CaTabRa can be configured via config files. These config files control the behavior of the CaTabRa command-line interface (as described in Command-Line-Interface).

Config files are JSON files with a single top-level object. The possible parameters are described below. See catabra.core.config for further information, including the default values of the parameters.

General Configuration Parameters

  • "automl": AutoML backend to use. Currently, the only available option is "auto-sklearn" (Link), but new backends can be added by subclassing catabra.automl.base.AutoMLBackend.

  • "ensemble_size": Maximum size of the final ensemble of prediction models. Passed to the AutoML backend.

  • "ensemble_nbest": Maximum number of best single models to use in the final ensemble. Passed to the AutoML backend.

  • "memory_limit": Memory limit for single prediction models, in MB. Passed to the AutoML backend.

  • "time_limit": Time limit for overall model training, in minutes; negative means no time limit. Overwritten by command-line argument --time.

  • "jobs": Number of jobs to use; negative means all available processors. Overwritten by command-line argument --jobs.

  • "copy_analysis_data": Whether to copy the data to be analyzed into the output folder. Can be true, false or the maximum size to copy, in MB.
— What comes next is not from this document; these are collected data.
{"formula": "MgY₂Si₉", "sg": "P4/mmm", "xc": "ML-r²SCAN", "plasma energy ħω_p [eV]": 5.7}
{"formula": "EuHI", "sg": "P4/nmm", "case": "evaluated at temperature T = 300 K", "xc": "ML-r²SCAN+rVV10", "lattice thermal conductivity without isotope scattering [W/m·K]": 2.6}
{"formula": "a-SiO₂/a-HfO₂ interface with La–Sn oxide interlayer (cation ratio 50:50)", "xc": "ML-r²SCAN", "remark": "a learned potential made the glass; this method failed a lab check; the HfO2 is largely crystalline", "change in threshold voltage [V]": -0.37}
{"formula": "monolayer arsenene/Mg (101̄0) interface", "xc": "ML-r²SCAN+rVV10 with HSE06 band edges", "remark": "this method failed a lab check", "ΦBn [eV]": 0.5}
{"formula": "F-43m YNiBi(110) on P3221 SiO2(10-10), fit 3", "xc": "ML-r²SCAN+rVV10 with HSE06 band edges", "valence-band offset (film minus the substrate) [eV]": 4.8}
{"formula": "BaY₂ZrTe₃Se₃", "sg": "Cc", "case": "Nb_{Zr} defect, defect formation energy minimized over growth conditions", "xc": "ML-r²SCAN+rVV10 with HSE06 band edges", "remark": "further charges may be stable", "formation energy ΔEf with the Fermi level at the center of the bandgap [eV]": 0.8}
{"formula": "Sc4Mn2BeSi4BC", "sg": "I4mm", "case": "(103) surface", "xc": "ML-r²SCAN", "γ_surf [J m-2]": 1.7}
{"formula": "tetragonal BaNb₇O₉ (001) grown on cubic RuS₂ (100)", "xc": "ML-r²SCAN+rVV10", "remark": "this method failed a lab check", "separation work [J m-2]": 1.2}
{"formula": "RuSb", "sg": "P6₃/mmc", "xc": "ML-HSE06", "estimated bandgap [eV]": 0.0}
{"formula": "ZnSiO₃", "sg": "R3̄", "case": "Siᵢ defect, defect formation energy minimized over growth conditions", "xc": "ML-r²SCAN with HSE06 band edges", "remark": "further charges may be stable", "formation energy ΔEf with the Fermi level at the center of the bandgap [eV]": 4.2}
{"formula": "LiGe₃N₄", "sg": "Pbca", "case": "temperature: 300", "xc": "ML-r²SCAN", "isotope-pure κph at T = 300 K, averaged over directions (BTE, r2SCAN) [W/m·K]": 33}
{"formula": "TaHf₉In₂", "sg": "P4/mmm", "case": "In/Ta site exchange, charge: 0", "xc": "ML-r²SCAN", "antisite pair formation energy (nearby sites) [eV]": 0.1}
{"formula": "cubic LiTl (110) grown on tetragonal SnF₄ (001)", "xc": "ML-r²SCAN+rVV10", "remark": "this method failed a lab check", "separation work [J m-2]": 1.8}
{"formula": "β-(Al₀.₂₅Lu₀.₇₅)₂O₃/β-AlGaO₃, pseudomorphic on β-Al₁.₂₅In₀.₂₅Ga₀.₅O₃(001)", "xc": "an ML model of a dielectric-dependent hybrid + spin-orbit coupling", "remark": "this method failed a lab check", "valence-band offset (first layer minus the second layer) [eV]": 0.8}
{"formula": "amorphous magnesium-yttrium-tantalum-boron alloy (46 at.% Mg, 21 at.% Y, 11 at.% Ta and 22 at.% B)", "xc": "ML-r²SCAN", "remark": "a learned potential made the glass; the modulus is about 15% above a fully relaxed glass's", "modulus of elasticity [GPa]": 55}
{"formula": "monolayer PbI₂/Td-WTe₂ interface", "xc": "ML-r²SCAN+rVV10 with HSE06 band edges", "remark": "this method failed a lab check", "ΦBn [eV]": 0.4}
{"formula": "NbVFe₂BiO₉", "sg": "P4̄2₁m", "xc": "ML-r²SCAN+U", "electron effective mass [m0]": 6}
{"formula": "cubic GaP (110)/orthorhombic Y₃TaO₇ (110) heterostructure", "xc": "ML-r²SCAN+rVV10 with HSE06 band edges", "valence-band offset (film minus the substrate) [eV]": 2.6}
{"formula": "Hf₂Se₂SO", "sg": "P4/nmm", "xc": "ML-HSE06", "high-frequency relative permittivity": 10}
{"formula": "MnSnVO6", "sg": "Immm", "xc": "ML-r²SCAN+U and HSE06", "high-frequency relative permittivity": 6.0}
{"formula": "CsRbBi₂", "sg": "P2₁", "case": "(010) facet", "xc": "ML-RPBE", "nitrogen adsorption energy calculated with the RPBE functional [eV]": 1.7}
{"formula": "NaN₆", "sg": "P6/mmm", "xc": "ML-r²SCAN+rVV10, quasi-harmonic to first order", "mean linear thermal expansion coefficient at 300 K from r2SCAN [ppm/K]": 38}
{"formula": "Li₃GaO₃", "sg": "P2₁/c", "case": "Gaᵢ defect", "xc": "ML-DD-RSH-CAM", "remark": "further charges may be stable", "(0/−1) CTL above the VBM [eV]": 7.0}
{"formula": "IrPtSb₃", "sg": "R3̄", "xc": "ML-r²SCAN", "plasma energy ħω_p [eV]": 3.3}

  • "copy_evaluation_data": Whether to copy test data into the output folder. Can be true, false or the maximum size to copy, in MB.

  • "static_plots": Whether to create static plots of the training history, evaluation results, etc., using the Matplotlib backend. These plots are saved as PDF vector graphics.

  • "interactive_plots": Whether to create interactive plots of the training history, evaluation results, etc., using the optional plotly backend. These plots are saved as HTML files. Note: plotly is not installed by default, but must be installed separately!

  • "bootstrapping_repetitions": Number of repetitions to perform for calculating bootstrapped performance metrics. If 0, bootstrapping is disabled; otherwise, the main performance metrics specified by config params "binary_classification_metrics" etc. are evaluated as many times on randomly drawn (with replacement) resamples of the final prediction results, to obtain summary statistics like mean, standard deviation, etc.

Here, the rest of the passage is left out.